Is History A Guide In Business?
I was at a fascinating dinner with a bunch of founders and investors last night. Until I was 35, I was often the youngest guy in the room. While this was a seasoned crowd, much of the experience – both around creating companies and funding companies – started around the mid-2000s. As someone who has been doing this since the late 1980s (I started my first company in 1987) I definitely felt like one of the old guys in the room.
At some point, the conversation turned to the current state of things in the broad entrepreneurial ecosystem – both company-side and investor-side. It rambled around for a while but kept locking down on specific issues around the current state of financings and exits, alignment between founders/investors/acquirers, cultural norms that were front and center in today’s startup communities, and a bunch of other issues that tied back to the wonderful Game of Thrones line “winter is coming.”
Throughout the evening, I was regularly reminded of my favorite BSG quote. “All of this has happened before, and all of it will happen again.”
Another one of my favorite quotes is the one attributed to Mark Twain, “History does not repeat itself, but it rhymes.” Phil Weiser, Dean of the CU Law School and a good friend, often pulls this one out to remind us to look to the past to understand the future.

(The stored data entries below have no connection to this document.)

DFT results

In substituting for Sb in tetradymite-type Sb2SeTe2 (space group R-3m) (1 in 14) was studied in MS0 (remark: doubtful: it includes the strain energy of another functional's geometry), where its substitution energy equals -0.46 eV.

Within BEEF-vdW, Te on the Se site (TeSe) in Cu₂InSeS₂ (space group No. 9) (1 of 6 replaced) (remark: doubtful: it includes the strain energy of another functional's geometry) is found to have a substitution energy of 0.36 eV.

Within DFT-PBEsol, Be on the Zn site (BeZn) in stannite CZTS (1 of 4 replaced) is found to have a substitution energy of -0.30 eV.

Ir on the Co site (IrCo) in CoPtNi₂Al₄ (space group No. 99) (1 of 4 replaced) was studied in DFT-PBEsol, where its substitution energy equals -0.65 eV.

Pb on the In site (PbIn) in InAl₄AsSb₄ (space group No. 160) (1 of 4 replaced) was studied in SevenNet-0 (machine-learned potential), where its substitution energy equals 0.52 eV.

Within MACE-MPA-0 (machine-learned potential), Cu on the Mn site (CuMn) in Heusler Co₂MnGa (space group No. 225) (1 of 8 replaced) is found to have a substitution energy of 0.87 eV.

C on the O site (CO) (site 3 of 4) in yttrium indium oxide (space group No. 185) (1 of 18 replaced) was studied in WC (remark: doubtful: it includes the strain energy of another functional's geometry), where its substitution energy equals 8.65 eV.

In on the Ag site (InAg) (6-fold site) in BaAg₂Bi₂ (space group No. 2) (1 of 12 replaced) was studied in MACE-MPA-0 (machine-learned potential), where its substitution energy equals 0.18 eV.

Within PBEsol+D3(BJ), Sb substituting for Mg (12-fold site) in MgB7 (space group C2/m) (1 in 8) (remark: doubtful: it includes the strain energy of another functional's geometry) is found to have a substitution energy of 6.56 eV.

Within DFT-PBEsol, Zn on the Cu site (ZnCu) in Rb₂Cu₂TiS₄ (space group No. 132) (1 of 8 replaced) is found to have a substitution energy of 0.83 eV.

N on the S site (NS) (next to 3 Cd) in PbCd₃S₄ (space group No. 8) (1 of 16 replaced) was studied in SevenNet-l3i5 (machine-learned potential), where its substitution energy equals 2.57 eV.

Within r2SCAN+rVV10, Bi on the Se site (BiSe) (site 6 of 7) in Sn₃GeSSe₇ (space group No. 156) (1 of 21 replaced) (remark: doubtful: it includes the strain energy of another functional's geometry) is found to have a substitution energy of 1.70 eV.

Rb on the Ba site (RbBa) in Ba₂SrGa (space group No. 123) (1 of 16 replaced) was studied in DFT-HSE06 (remark: doubtful: it includes the strain energy of another functional's geometry), where its substitution energy equals 0.99 eV.

Pt on the Cu site (PtCu) in CaScCuSe₃ (space group No. 63) (1 of 6 replaced) was studied in DFT (LDA) (remark: doubtful: it includes the strain energy of another functional's geometry), where its substitution energy equals 0.82 eV.

S on the Br site (SBr) (site 1 of 2) in Tl₂PdFBr₃ (space group No. 38) (1 of 12 replaced) was studied in optPBE-vdW (remark: doubtful: it includes the strain energy of another functional's geometry), where its substitution energy equals 1.60 eV.

Within SevenNet-l3i5 (machine-learned potential), La on the Sr site (LaSr) (next to 4 In and 3 Sn) in Sr₂InSn (space group No. 11) (1 of 16 replaced) is found to have a substitution energy of -0.21 eV.

Within DFT-PBEsol, Cd on the Sb site (CdSb) in Pd₇SnSb₂ (space group No. 69) (1 of 6 replaced) is found to have a substitution energy of 0.81 eV.

Zn on the In site (ZnIn) (site 1 of 3) in In₃Ga₃B₂As₈ (space group No. 6) (1 of 6 replaced) was studied in DFT-PBEsol, where its substitution energy equals -0.05 eV.

Au substituting for Zn in Rh4NiZnIn2 (space group P4/mmm) (1 in 4) was studied in DFT-PBEsol, where its substitution energy equals 1.24 eV.

Within DFT-r2SCAN, Mo on the Ga site (MoGa) in chalcopyrite silver gallium selenide (1 of 10 replaced) is found to have a substitution energy of 2.33 eV.

Al on the Sn site (AlSn) in NiCuSn₄ (space group No. 123) (1 of 16 replaced) was studied in SOGGA (remark: doubtful: it includes the strain energy of another functional's geometry), where its substitution energy equals -0.12 eV.

S substituting for O in Ca4PdO6 (space group R-3c) (1 in 24) was studied in DFT-HSE06, where its substitution energy equals 2.67 eV.

Within optB86b-vdW, K on the Bi site (KBi) (site 2 of 2) in rhombohedral barium bismuthate (space group No. 148) (1 of 8 replaced) (remark: doubtful: it includes the strain energy of another functional's geometry) is found to have a substitution energy of 1.26 eV.

Within DFT-r2SCAN, Zn on the Al site (ZnAl) in In₅AlAs₆ (space group No. 5) (1 of 4 replaced) (remark: doubtful) is found to have a substitution energy of 1.13 eV.

Within DFT-r2SCAN, Ag substituting for In in Rh2InSi (space group P4/mmm) (1 in 8) is found to have a substitution energy of -0.22 eV.

Ni on the Ru site (NiRu) in Sc₄RuPd₃ (space group No. 123) (1 of 4 replaced) was studied in DFT-HSE06, where its substitution energy equals 0.92 eV.

Pd substituting for Pb in rock-salt PbSe (space group Fm-3m) (1 in 16) was studied in MS-PBEl (remark: doubtful: it includes the strain energy of another functional's geometry), where its substitution energy equals 2.04 eV.

Zr substituting for Hf in Hf4Co7Ge6 (space group Im-3m) (1 in 8) was studied in TM (remark: doubtful: it includes the strain energy of another functional's geometry), where its substitution energy equals -0.07 eV.

Within SCAN+rVV10, Hf substituting for Ti in TiRh3In2 (space group P4/mmm) (1 in 4) (remark: doubtful: it includes the strain energy of another functional's geometry) is found to have a substitution energy of -0.12 eV.

Sn substituting for Pd in Pd3Te8 (space group R-3) (1 in 9) was studied in r2SCAN+SOC (remark: doubtful: it includes the strain energy of another functional's geometry), where its substitution energy equals 1.05 eV.

Within r2SCAN+rVV10, Fe on the Pd site (FePd) in BaLa₂PdO₅ (space group No. 127) (1 of 4 replaced) is found to have a substitution energy of -0.91 eV.

Within MACE-MPA-0 (machine-learned potential), Co substituting for Ti in rock-salt TiC (space group Fm-3m) (1 in 16) is found to have a substitution energy of 3.67 eV.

While we’ve been in a particular strong part of the startup / entrepreneurship cycle for the past four years, many people are nervous, talking about it, reacting to it, and getting confused, frustrated, and scared by what is going on. Others are in total denial of reality, which never works out well in the long run. Whether you follow the BSG theology or subscribe to Mark Twain, or are somewhere in-between, you recognize the value of understanding the past to exist in the present and deal with the future.
I came out of dinner with about 20 topics for blog posts, many which reflect on lessons I’ve learned multiple times over the past 30 years, which can be applied to today, and tomorrow, and the next few years, regardless of what actually happens. Until last night I wasn’t particularly motivated to blog around this stuff, but the discussion, and people in the room, really stimulated me to put some energy into this. So I plan to.
But remember, all of this has happened before, and all of it will happen again. So if you are impatient, I encourage you to go look at posts from me, Fred Wilson, and David Hornik from 2004 – 2007 for a taste of what I would characterize of “the re-emergence from winter.”